» **What is being asked**: Write out the listing below again, precisely as it is given.

» **Input**:
Calculated properties

the reaction Si(OH)2F-SiH3 + OH⁻ (Si-Si cleavage, aqueous, Si cluster model) (microsolvated by 3 extra waters, 1 mol/L etchant, associative route) was studied in ωB97M-V/SMD//B3LYP-D4 (remark: this method missed its lab check), where its activation free energy at 25 °C (largest rise from the reactants or any earlier minimum) equals 47.0 kJ/mol, its log10 of the reaction rate per bond in 1/s from the Eyring equation at 25 °C with 1 M etchant equals 4.6 and its log10 of the dilute-limit bimolecular TST rate constant per bond in M⁻¹ s⁻¹ at 25 °C equals 8.6.
Within LC-ωPBE-D3(BJ)/SMD//B3LYP-D4, the aqueous oxidation of the Si-Si bond of SiH2-SiH2 in the ring SiH2(SiH2)3 (a cluster model of amorphous silicon) by H2O2 (3 further explicit waters, etchant at 1 mol/L, one-step oxidation) (remark: this method missed its lab check) is found to have an activation free energy at 25 °C (largest rise from the reactants or any earlier minimum) of 137.2 kJ/mol and a log10 of the reaction rate per bond in 1/s from the Eyring equation at 25 °C with 1 M etchant of -11.2.
Within r²SCAN-D4/SMD//B3LYP-D4, Ge-Si bond breaking by OH⁻(aq) in SiGe modeled as a Ge(GeH3)(SiH3)(OH)-SiH3 cluster (plus 3 explicit H2O, etchant conc. 1 M, proceeding directly with no adduct on a path other than the lowest found) (remark: this method missed its lab check; rough, as a constrained structure stands in for a saddle; ωB97M-V's barriers for Ge and SiGe are far above those from measured etch rates) is found to have an activation free energy at 25 °C (largest rise from the reactants or any earlier minimum) of 92.7 kJ/mol.
hydrolysis of Si(OSiH3)(OH)2–OSiH3 (a cluster mimicking SiO2) at the Si–O bond promoted by HF(aq) (microsolvated by 3 extra waters, 1 mol/L etchant, associative route) was studied in LC-ωPBE-D3(BJ)/SMD//B3LYP-D4 (remark: this method missed its lab check), where its activation free energy at 25 °C (largest rise from the reactants or any earlier minimum) equals 89.0 kJ/mol and its log10 of the reaction rate per bond in 1/s from the Eyring equation at 25 °C with 1 M etchant equals -2.8.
the aqueous reaction H2O2 + SiH(OSiH3)3 → Si(OOH)(OSiH3)3 + H2, undissociated molecules at 1 mol/L in pure water, no explicit solvent; ωB97M-V/SMD//B3LYP-D4 (remark: checked against only a few measurements); Gibbs free energy of reaction at 25 °C: -60.7 kJ/mol; reaction energy (electronic, no ZPE or thermal corrections): -62.1 kJ/mol
reaction Co(Me-amd)2(g) + 6 SiH2Cl2(g) → CoSi2(s) + 2 CH3NC(CH3)NCH2(g) + 4 SiHCl3(g) + 5 H2(g), Me-amd: N,N'-dimethylacetamidinate; optB88-vdW//rev-vdW-DF2 (remark: this method missed its lab check, putting depositions too far uphill); ΔE_elec of reaction: 0.11 eV; Gibbs reaction energy at 200 °C, all gases at 1 bar each: -2.26 eV; Gibbs reaction energy at 300 °C, all gases at 1 bar each: -2.65 eV; Gibbs reaction energy at 400 °C, all gases at 1 bar each: -3.06 eV
a-SiO₂ slab with 4.1 surface OH per nm², reaction O-H* + Ru(dmbd)(CO)3 → O-Ru(CO)3(dmbd·H)* (Ru(dmbd)(CO)3 = tricarbonyl(2,3-dimethylbutadiene)ruthenium) at a full inhibitor layer of butylphosphonic acid (bound by BuPO3H2 + OH* → PC4H10O3* + H2O; 3.4 per nm²), less one molecule per cell,, at a gas pressure of 10 Pa, in a 1.45 nm² simulation cell; transition-state theory on rev-vdW-DF2//r2SCAN+rVV10 (remark: not checked against measurements; an unconfirmed saddle; one patch of a glass that a learned potential made; the product can fall back, so it assumes a further step that takes 1 s; the slab has a lower form; with estimated vibrations); log10(r_net / s⁻¹) per site at 150 °C, competing reactions neglected: -19.9; log10(r_net / s⁻¹) per site at 250 °C, competing reactions neglected: -18.8; log10(r_net / s⁻¹) per site at 350 °C, competing reactions neglected: -18.0
TaN (tantalum nitride) in P6̄m2, No. 187, suspended (112̄0)-oriented film, 0.73 nm in thickness,, number of atomic layers: 5, T: 300 K, transport axis: [11̄00]; PBEsol on rescaled r2SCAN geometries (remark: not checked against measurements; functionals differ widely on its moments); Sharvin conductance per unit width: 2.07 G₀/nm; conductance per unit cross-section in the ballistic limit: 0.219 ×10¹⁵ S/m²; ballistic G/A as a fraction of the bulk value: 4.72; bulk-normalized conductivity (CRTA, same τ as bulk): 1.91; percentage of ballistic conductance from the spin channel that dominates transport: 50 %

DFT results

SrAg5In in #119
functional: DFT-PBEsol
mean atomic volume: 20.2 Å³ per atom

ScZrV2Sb2 in #107
functional: hybrid DFT (HSE06)
mean atomic volume: 19.1 Å³ per atom

B2Al4P5As in P3m1
functional: DFT (r2SCAN)
mean atomic volume: 18.0 Å³ per atom

Mg4Mn4SnSi2Ge in I4mm
functional: DFT-PBEsol
mean atomic volume: 16.2 Å³ per atom

ordered CoNiAs0.25P0.75 in #107
functional: r2SCAN+rVV10
mean atomic volume: 11.2 Å³ per atom

Heusler VNi2Sn
functional: DFT-PBEsol
mean atomic volume: 13.3 Å³ per atom
experiment: volume 13.74 Å³/atom (diffraction)

AgAlSnTe4 in #82
functional: DFT-PBEsol
mean atomic volume: 32.1 Å³ per atom

La2CoGa in #160
functional: r2SCAN+rVV10
mean atomic volume: 23.6 Å³ per atom

HfSc3Ga4Sb4 in #107
functional: PET-MAD-S 1.6 (machine-learned potential)
mean atomic volume: 22.2 Å³ per atom

MgSe (magnesium selenide) in #136, +0.8% biaxial strain in the (100) plane
functional: r2SCAN+D3(BJ)
mean atomic volume: 26.6 Å³ per atom

GaAl2N3 in Imm2, at 20 GPa
functional: DFT (r2SCAN)
mean atomic volume: 9.9 Å³ per atom

Ta3ZrVN5 in #156
functional: hybrid DFT (HSE06)
mean atomic volume: 10.5 Å³ per atom

Zn3Si in Pmmm
functional: DFT (r2SCAN)
mean atomic volume: 14.6 Å³ per atom

Rb5KO2Te in #123
functional: DFT-PBEsol
mean atomic volume: 37.1 Å³ per atom

LaTiPt2Ge2 in #164
functional: SevenNet-l3i5 (machine-learned potential)
mean atomic volume: 19.5 Å³ per atom

Ta2Pd in #139
functional: EAM (force field)
remark: doubtful: it relaxed to a cell whose proportions differ from the given one's by over 8%
mean atomic volume: 16.9 Å³ per atom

» **Your response**:
Calculated properties

the reaction Si(OH)2F-SiH3 + OH⁻ (Si-Si cleavage, aqueous, Si cluster model) (microsolvated by 3 extra waters, 1 mol/L etchant, associative route) was studied in ωB97M-V/SMD//B3LYP-D4 (remark: this method missed its lab check), where its activation free energy at 25 °C (largest rise from the reactants or any earlier minimum) equals 47.0 kJ/mol, its log10 of the reaction rate per bond in 1/s from the Eyring equation at 25 °C with 1 M etchant equals 4.6 and its log10 of the dilute-limit bimolecular TST rate constant per bond in M⁻¹ s⁻¹ at 25 °C equals 8.6.
Within LC-ωPBE-D3(BJ)/SMD//B3LYP-D4, the aqueous oxidation of the Si-Si bond of SiH2-SiH2 in the ring SiH2(SiH2)3 (a cluster model of amorphous silicon) by H2O2 (3 further explicit waters, etchant at 1 mol/L, one-step oxidation) (remark: this method missed its lab check) is found to have an activation free energy at 25 °C (largest rise from the reactants or any earlier minimum) of 137.2 kJ/mol and a log10 of the reaction rate per bond in 1/s from the Eyring equation at 25 °C with 1 M etchant of -11.2.
Within r²SCAN-D4/SMD//B3LYP-D4, Ge-Si bond breaking by OH⁻(aq) in SiGe modeled as a Ge(GeH3)(SiH3)(OH)-SiH3 cluster (plus 3 explicit H2O, etchant conc. 1 M, proceeding directly with no adduct on a path other than the lowest found) (remark: this method missed its lab check; rough, as a constrained structure stands in for a saddle; ωB97M-V's barriers for Ge and SiGe are far above those from measured etch rates) is found to have an activation free energy at 25 °C (largest rise from the reactants or any earlier minimum) of 92.7 kJ/mol.
hydrolysis of Si(OSiH3)(OH)2–OSiH3 (a cluster mimicking SiO2) at the Si–O bond promoted by HF(aq) (microsolvated by 3 extra waters, 1 mol/L etchant, associative route) was studied in LC-ωPBE-D3(BJ)/SMD//B3LYP-D4 (remark: this method missed its lab check), where its activation free energy at 25 °C (largest rise from the reactants or any earlier minimum) equals 89.0 kJ/mol and its log10 of the reaction rate per bond in 1/s from the Eyring equation at 25 °C with 1 M etchant equals -2.8.
the aqueous reaction H2O2 + SiH(OSiH3)3 → Si(OOH)(OSiH3)3 + H2, undissociated molecules at 1 mol/L in pure water, no explicit solvent; ωB97M-V/SMD//B3LYP-D4 (remark: checked against only a few measurements); Gibbs free energy of reaction at 25 °C: -60.7 kJ/mol; reaction energy (electronic, no ZPE or thermal corrections): -62.1 kJ/mol
reaction Co(Me-amd)2(g) + 6 SiH2Cl2(g) → CoSi2(s) + 2 CH3NC(CH3)NCH2(g) + 4 SiHCl3(g) + 5 H2(g), Me-amd: N,N'-dimethylacetamidinate; optB88-vdW//rev-vdW-DF2 (remark: this method missed its lab check, putting depositions too far uphill); ΔE_elec of reaction: 0.11 eV; Gibbs reaction energy at 200 °C, all gases at 1 bar each: -2.26 eV; Gibbs reaction energy at 300 °C, all gases at 1 bar each: -2.65 eV; Gibbs reaction energy at 400 °C, all gases at 1 bar each: -3.06 eV
a-SiO₂ slab with 4.1 surface OH per nm², reaction O-H* + Ru(dmbd)(CO)3 → O-Ru(CO)3(dmbd·H)* (Ru(dmbd)(CO)3 = tricarbonyl(2,3-dimethylbutadiene)ruthenium) at a full inhibitor layer of butylphosphonic acid (bound by BuPO3H2 + OH* → PC4H10O3* + H2O; 3.4 per nm²), less one molecule per cell,, at a gas pressure of 10 Pa, in a 1.45 nm² simulation cell; transition-state theory on rev-vdW-DF2//r2SCAN+rVV10 (remark: not checked against measurements; an unconfirmed saddle; one patch of a glass that a learned potential made; the product can fall back, so it assumes a further step that takes 1 s; the slab has a lower form; with estimated vibrations); log10(r_net / s⁻¹) per site at 150 °C, competing reactions neglected: -19.9; log10(r_net / s⁻¹) per site at 250 °C, competing reactions neglected: -18.8; log10(r_net / s⁻¹) per site at 350 °C, competing reactions neglected: -18.0
TaN (tantalum nitride) in P6̄m2, No. 187, suspended (112̄0)-oriented film, 0.73 nm in thickness,, number of atomic layers: 5, T: 300 K, transport axis: [11̄00]; PBEsol on rescaled r2SCAN geometries (remark: not checked against measurements; functionals differ widely on its moments); Sharvin conductance per unit width: 2.07 G₀/nm; conductance per unit cross-section in the ballistic limit: 0.219 ×10¹⁵ S/m²; ballistic G/A as a fraction of the bulk value: 4.72; bulk-normalized conductivity (CRTA, same τ as bulk): 1.91; percentage of ballistic conductance from the spin channel that dominates transport: 50 %

DFT results

SrAg5In in #119
functional: DFT-PBEsol
mean atomic volume: 20.2 Å³ per atom

ScZrV2Sb2 in #107
functional: hybrid DFT (HSE06)
mean atomic volume: 19.1 Å³ per atom

B2Al4P5As in P3m1
functional: DFT (r2SCAN)
mean atomic volume: 18.0 Å³ per atom

Mg4Mn4SnSi2Ge in I4mm
functional: DFT-PBEsol
mean atomic volume: 16.2 Å³ per atom

ordered CoNiAs0.25P0.75 in #107
functional: r2SCAN+rVV10
mean atomic volume: 11.2 Å³ per atom

Heusler VNi2Sn
functional: DFT-PBEsol
mean atomic volume: 13.3 Å³ per atom
experiment: volume 13.74 Å³/atom (diffraction)

AgAlSnTe4 in #82
functional: DFT-PBEsol
mean atomic volume: 32.1 Å³ per atom

La2CoGa in #160
functional: r2SCAN+rVV10
mean atomic volume: 23.6 Å³ per atom

HfSc3Ga4Sb4 in #107
functional: PET-MAD-S 1.6 (machine-learned potential)
mean atomic volume: 22.2 Å³ per atom

MgSe (magnesium selenide) in #136, +0.8% biaxial strain in the (100) plane
functional: r2SCAN+D3(BJ)
mean atomic volume: 26.6 Å³ per atom

GaAl2N3 in Imm2, at 20 GPa
functional: DFT (r2SCAN)
mean atomic volume: 9.9 Å³ per atom

Ta3ZrVN5 in #156
functional: hybrid DFT (HSE06)
mean atomic volume: 10.5 Å³ per atom

Zn3Si in Pmmm
functional: DFT (r2SCAN)
mean atomic volume: 14.6 Å³ per atom

Rb5KO2Te in #123
functional: DFT-PBEsol
mean atomic volume: 37.1 Å³ per atom

LaTiPt2Ge2 in #164
functional: SevenNet-l3i5 (machine-learned potential)
mean atomic volume: 19.5 Å³ per atom

Ta2Pd in #139
functional: EAM (force field)
remark: doubtful: it relaxed to a cell whose proportions differ from the given one's by over 8%
mean atomic volume: 16.9 Å³ per atom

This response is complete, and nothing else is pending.